WORK TO COMPLETE:
According to the thread on conditional expectation, what does $\mathbb{E}(X | \mathcal{F})(\omega)$ equal when $\omega \in H$?

PAGE EXTRACT:
The conditional expectation of $X$ given the event $H$ is defined in the text by $$\mathbb E[X\mid H] = \frac1{\mathbb P(H)}\int_H X\ \mathsf d\mathbb P = \frac{\mathbb E[X\mathsf 1_H]}{\mathbb P(H)}. $$ By the general definition of conditional expectation it follows that $$\mathbb E[\mathbb E[X\mid\mathcal F]\mathsf 1_H]=\mathbb E[X\mathsf 1_H]=\mathbb E[X\mid H]\mathbb P(H), $$ so if $\omega\in H$ then $$\mathbb E[\mathbb E[X\mid\mathcal F](\omega)\mathsf 1_H] = \mathbb E[X\mid\mathcal F](\omega)\mathbb P(H) = \mathbb E[X\mid H]\mathbb P(H), $$ from which we conclude that $$\mathbb E[X\mid\mathcal F](\omega) = \mathbb E[X\mid H].$$
That is really strange. How about showing the context? Anyway:
If $\mathbb{E}_\mathcal{F}(X) = \mathbb{E}(X | \mathcal{F})$
and if $\mathbb{E}_HX = \mathbb{E} [X|H]$,
then $\mathbb{E}(X | \mathcal{F}) = \mathbb{E}(X | H)1_H + \mathbb{E}(X | H^C)1_H^C$
If $\omega \in H$, then
$$\mathbb{E}(X | \mathcal{F})(\omega) = \mathbb{E}(X | H)1_H(\omega) + \mathbb{E}(X | H^C)1_H^C(\omega)$$
$$= \mathbb{E}(X | H)(1) + \mathbb{E}(X | H^C)(0)$$
$$= \mathbb{E}(X | H)$$
But you probably already knew that.

DATASET EXTRACT:

DFT results

1. cubic perovskite CsCdBr3, at the lattice parameters of CsGeBr3: PBEsol me* 0.14 m_e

First-principles data

With r²SCAN+D3(BJ), we obtain for Bi$_8$S$_9$ (space group No. 166) a cell volume per atom of 27 Å^3/atom. Calculations on Y$_3$NbO$_7$ (space group No. 65) (20 GPa) with GLLB-SC (remark: doubtful) yield an average electron effective mass of 1.07 m_0. Calculations on ordered Ba$_{0.5}$Sr$_{0.5}$Hf$_{0.5}$Zr$_{0.5}$O$_3$ (space group No. 216) with DFT (PBE) yield a ΔE$_f$ of -3.3 eV/atom. Calculations on hcp cadmium (-1.5% isotropic strain within the (10$\bar{1}$0) plane) with DFT (PBEsol) yield a density of states within about 0.2 eV of the Fermi energy of 0.236 states/eV per atom, a Fermi-surface average of v$_F$ of 13.54 10⁵ m/s and a mean in-plane stress σ$_∥$ (positive = tensile) of -1.740 GPa. With DFT (PBE), we obtain for hafnium nitride (space group No. 194) (-1.6% strain applied along the [0001] axis) (remark: doubtful) a Fermi-surface average of v$_F$ of 6.712 10⁵ m/s. With DFT (PBEsol), we obtain for CrFe$_4$ (space group No. 12) (+1.2% strain applied along the [001] axis) (remark: doubtful) a density of states within about 0.2 eV of the Fermi energy of 0.854 states/eV per atom, a spin polarization around the Fermi energy of 28.16 %, a maximum atom-resolved spin moment of 2.251 Bohr magnetons, a strain energy of 1.594 meV/atom and a uniaxial stress (+ tensile, − compressive) of 4.033 GPa. With DFT (PBE), we obtain for ordered CuCl$_{0.5}$Br$_{0.5}$ (space group No. 38) a cell volume per atom of 18 Å^3/atom. With DFT (PBEsol), we obtain for ordered Sn$_{0.25}$Ge$_{0.5}$Si$_{0.25}$O$_2$ (space group No. 44) (-1.5% isotropic strain within the (100) plane) a cell volume per atom of 10 Å^3/atom. With MACE-MPA-0 (machine-learned potential), we obtain for Fe$_3$Co$_2$Mn$_7$ (space group No. 115) a ΔE$_f$ of 0.0 eV/atom. Calculations on selenium (space group No. 221) with PBE+D3(BJ) yield a density of states within about 0.2 eV of the Fermi energy of 0.479 states/eV per atom, a Fermi-surface average of v$_F$ of 16.34 10⁵ m/s and an energy relative to the P3121 phase of 101.9 meV/atom. Calculations on Sr2HfSnO6 (space group Fm-3m) (at 6 GPa) with optB88-vdW yield a hole effective mass (harmonic mean over directions) of 1.194 m_0. With DFT (PBE), we obtain for epsilon-FeSi (space group P213) (+2.4% uniaxial strain along [001]) a crystallographic density D$_x$ of 6.261 g/cm³, an average distance from each atom to its closest neighbor of 2.284 Å, a minimum distance from Fe to its nearest neighbors of 2.284 Å, a maximum first-shell Fe–neighbour separation r$_{max}$ of 2.759 Å and a mean transverse strain ε$_{trans}$ of -0.596 %. Measurements on unstrained FeSi (cubic, P213) find a density of 6.1 g/cm³ (298 K).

Calculated properties

## Pd(111) on Sn-ended CaSnO3(010) (orthorhombic perovskite structure)
r²SCAN+rVV10 results
spacing: 1.97 Å

## Pd(001) on Al2O3(01−12) (corundum structure)
r²SCAN+rVV10 results
spacing: 2.05 Å

## LiGaO₂(100)/Ru(0001) interface
r²SCAN+rVV10 results
spacing: 2.02 Å

## LaScO₃(001)/NiAl(110) interface
r²SCAN+rVV10 results
spacing: 1.98 Å

## Ti-terminated PbTiO₃(100)/Os(0001) interface
r²SCAN+rVV10 results
spacing: 2.10 Å

## LaAlO₃(101̄4)/CuPd(110) interface
r²SCAN+rVV10 results
spacing: 1.80 Å

## YAlO₃(100)/TiAl(101) interface
r²SCAN+rVV10 results
spacing: 1.71 Å

## CaZrO₃(001)/Rh(111) interface
r²SCAN+rVV10 results
spacing: 1.77 Å

## Rh(001) on HfO2(100) (polar orthorhombic hafnia structure)
r²SCAN+rVV10 results
spacing: 1.56 Å

## Pb(111) on TaN(110) (rock salt structure)
r²SCAN+rVV10 results
spacing: 2.50 Å

## LaOBr(001)/Ru(0001) interface
r²SCAN+rVV10 results
spacing: 2.61 Å

## rutile-type TiO₂(100)/TiN(001) interface
r²SCAN+rVV10 results
spacing: 2.06 Å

DFT results

Within DFT-LDA, polar orthorhombic (Pca21) ZrO2 with La on 6.25% of the cation sites and compensating vacancies on 1.56% of the O sites, with the dopants filling adjacent cation planes in turn, normal to the polar phase's b axis (stress-free, Zr30La2O63 cell, uniform polarization reversal through the tetragonal structure) (remark: the same calculation in r2SCAN+rVV10 missed its lab check; real films switch at far lower fields) is found to have an intrinsic coercive field from the path's steepest slope (forward) of 15.0 MV/cm and an intrinsic coercive field from the path's steepest slope (backward) of 11.6 MV/cm.

A Zn atom (bonded to 4 O at 1.95 to 2.03 Å) in a-InGaZnO4 (low density, 4.75 g/cc) (pristine, quenched model 3) was studied in r2SCAN with semicore states (remark: such values missed their lab check; a learned potential made the glass), where its quadrupole coupling C_Q of ⁶⁷Zn equals 9.7 MHz.

interstitial O in a non-crystalline In-Ga-Zn mixed oxide (In:Ga:Zn = 3:1:1 by moles of metal) (charge -2, as an oxide ion, with O bonded to Ga at 1.87 Å, Zn at 1.96 Å, In at 2.20 Å, In at 2.26 Å) was studied in r2SCAN meta-GGA (remark: a learned potential made the glass), where its highest harmonic wavenumber of the defect's atoms, with the host held equals 613 cm-1 and its Bader charge of that O equals -1.30 e.

the gas-phase reaction MoH6 → MoH5 + H was studied in ωB97M-V//PBE0-D3(BJ) (remark: not checked against measurements), where its bond dissociation enthalpy at 298 K equals 253.9 kJ/mol, its Gibbs energy of reaction at 298 K and 1 bar equals 215 kJ/mol, its Gibbs energy of reaction at 500 K and 1 bar equals 188 kJ/mol and its Gibbs energy of reaction at 700 K and 1 bar equals 159 kJ/mol.

Within scalar-relativistic r2SCAN, the H + Mo system (two neutral atoms in free space) (lowest state found, V(r)/(Z_1Z_2e²/4πε_0r)) (remark: not checked against measurements) is found to have a screening function (0.05 Å apart) of 0.662, a screening function (0.07 Å apart) of 0.580, a screening function (0.1 Å apart) of 0.485, a screening function (0.125 Å apart) of 0.421, a screening function (0.15 Å apart) of 0.367 and a screening function (0.2 Å apart) of 0.285.

Within r2SCAN+rVV10 on rev-vdW-DF2 geometries, an ordered monolayer of the thiol C11H24OS (R-SH → RS* + ½ H2, R = 11-hydroxyundecyl) on bare Ru(0001) (remark: this kind of calculation missed its lab check) is found to have a packing density with the lowest energy per molecule (out of 3.97, 4.54 and 5.29) of 3.97 molecules/nm².

The reaction Ru(CO)3(dmbd·H)* + H2 → RuH(CO)3* + dmbd·H2 on methylated amorphous SiO2 (a model of SiOCH), with 2.8 Si-CH3 and 1.4 OH per nm², carrying the product of O-H* + Ru(dmbd)(CO)3 → O-Ru(CO)3(dmbd·H)* (1.45 nm² cell) was studied in ωB97M-V//r2SCAN+rVV10 (remark: not checked against measurements; a higher saddle may lie on the way; one patch of a glass that a learned potential made; the slab may have a lower form), where its activation barrier (from the adsorbed state) equals 1.07 eV and its transition-state energy (relative to the separated reactants) equals 0.99 eV.

the pre-reaction complex of the gas-phase reaction Al(CH3)3 + HOSiH2OSiH2OH → Al(OSiH2OSiH2OH)(CH3)2 + CH4 (singlet; second reactant: a molecular model of a pair of neighbouring silanols; surface modeled: silica) was studied in r2SCAN-D4//ωB97X-D3(BJ) (remark: not checked against measurements), where its enthalpy at 298 K relative to the separated reactants equals -80.3 kJ/mol.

Computed values

Y6FeNi [P21/m], (031) surface
functional: r2SCAN
work function: 3.36 eV

Ga2ReN3 [P63/mmc, no. 194]
functional: r2SCAN
calculated band gap: 0.00 eV

Zn2SnSb2 [C2/m], (601) surface
functional: r²SCAN+rVV10
work function: 4.77 eV

InNbWN4 [P4122, no. 91]
functional: r2SCAN
volume: 12.3 Å³ per atom

perovskite InCrO3
functional: HSE06
mean altermagnetic splitting in HSE06: 0.023 eV

Pt2Al3Si (01-15) surface [R3m, no. 160]
functional: r2SCAN
surface energy: 1.45 J/m²

Mn2SnO6 [P42/mnm]
functional: r²SCAN+U
density: 5.88 g/cm³

IrBeAl [I4mm, no. 107]
functional: r2SCAN
bulk modulus: 203 GPa

RaTi2Sb2 [I4/mmm, no. 139]
functional: r2SCAN
shear modulus: 24 GPa
Young's modulus: 61 GPa

CoNiGaAs [Pmn21]
functional: r2SCAN
largest atomic moment: 0.58 μB
magnetisation: 0.00 T
size of the spin polarisation at Fermi level: 0.00 %
lead of parallel spins over the best other order: -7 meV per magnetic atom

BaLa3Y2ScHfO12 (1 1 -2) surface [P1, no. 1]
functional: r2SCAN
surface energy: 1.16 J/m²

CuMn2S3 [Ibam], (130) surface
functional: r2SCAN
work function: 5.86 eV

SnMo2O5 [P-1]
functional: r²SCAN+rVV10
net magnetic moment: 0.00 μB per atom

PdScTe3 [C2/m, no. 12]
functional: r²SCAN+rVV10
density: 6.80 g/cm³
energy above competing phases: 70 meV/atom
cohesive energy: 4.06 eV/atom
states at Fermi level: 0.42 per eV per atom

CuCl2 [I41/a]
functional: r²SCAN+U
net magnetic moment: 0.33 μB per atom

Sr2Ag2O3 [C2/m, no. 12]
functional: r2SCAN
net magnetic moment: 0.00 μB per atom

Li6ZnV3O3H6F23 [P3, no. 143]
functional: derived from DFT (r²SCAN)
band gap of the r2SCAN run from which G0W0 starts: 3.22 eV

lead difluoride [P41212, no. 92]
functional: r2SCAN
volume: 17.8 Å³ per atom
measured: PbF2 (Fm-3m): volume = 17.46 Å³/atom (diffraction)

FeNiSbAs (0 1 1) surface [P21/m, no. 11]
functional: r2SCAN
surface energy: 0.83 J/m²

nitrogen(IV) oxide [R-3, no. 148]
functional: HSE06
calculated band gap: 2.64 eV

CuRh2O3 [P3m1, no. 156]
functional: r²SCAN+U
net magnetic moment: 0.00 μB per atom

LiCrBO3(OH) [Cc, no. 9]
functional: r²SCAN+U
shear modulus: 119 GPa
Young's modulus: 294 GPa

SrMn3O4 [P63mc]
functional: r²SCAN+U
net magnetic moment: 0.00 μB per atom

TiPd2Zn [Fm-3m]
functional: PBEsol
formation energy: -0.59 eV per atom

RbSbO3 [Pn-3, no. 201]
functional: r2SCAN
net magnetic moment: 0.00 μB per atom

Cu2MgO4 [Fd-3m]
functional: r²SCAN+U
gain of the lowest order found, collinear or not, over the try's own: 0.0 meV per magnetic atom
gain of a non-collinear order with the crystal held: 0.0 meV per magnetic atom
gain of a non-collinear order over the lowest collinear one: 0.0 meV per magnetic atom
gain of a non-coplanar order over the lowest flat or collinear one: 0.0 meV per magnetic atom
lead of the lowest order, collinear or not, over parallel spins: 0.0 meV per magnetic atom
magnetisation with spins free to turn: 0.65 T

Y2Ge [I4/mmm, no. 139]
functional: r2SCAN
remark: the magnetic order is undecided
net magnetic moment: 0.15 μB per atom

MnFeB [Fddd, no. 70]
functional: r2SCAN
density: 7.09 g/cm³
cohesive energy: 4.91 eV/atom
states at Fermi level: 0.631 per eV per atom

ScPtGe3As9 [Pm, no. 6]
functional: r²SCAN+rVV10
density: 5.94 g/cm³
cohesive energy: 3.84 eV/atom
states at Fermi level: 0.134 per eV per atom

KAuSe2 [P4/mbm, no. 127]
functional: r²SCAN+rVV10
volume: 26.9 Å³ per atom
measured: volume = 27.16 Å³/atom (diffraction)

YNi2Au3 [Imm2, no. 44]
functional: r2SCAN
formation energy: -0.44 eV per atom

BaCoInO4 [P63]
functional: r²SCAN+U
formation energy: -1.89 eV per atom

OUTPUT OF THE EXERCISE:
$\mathbb{E}(X | H)$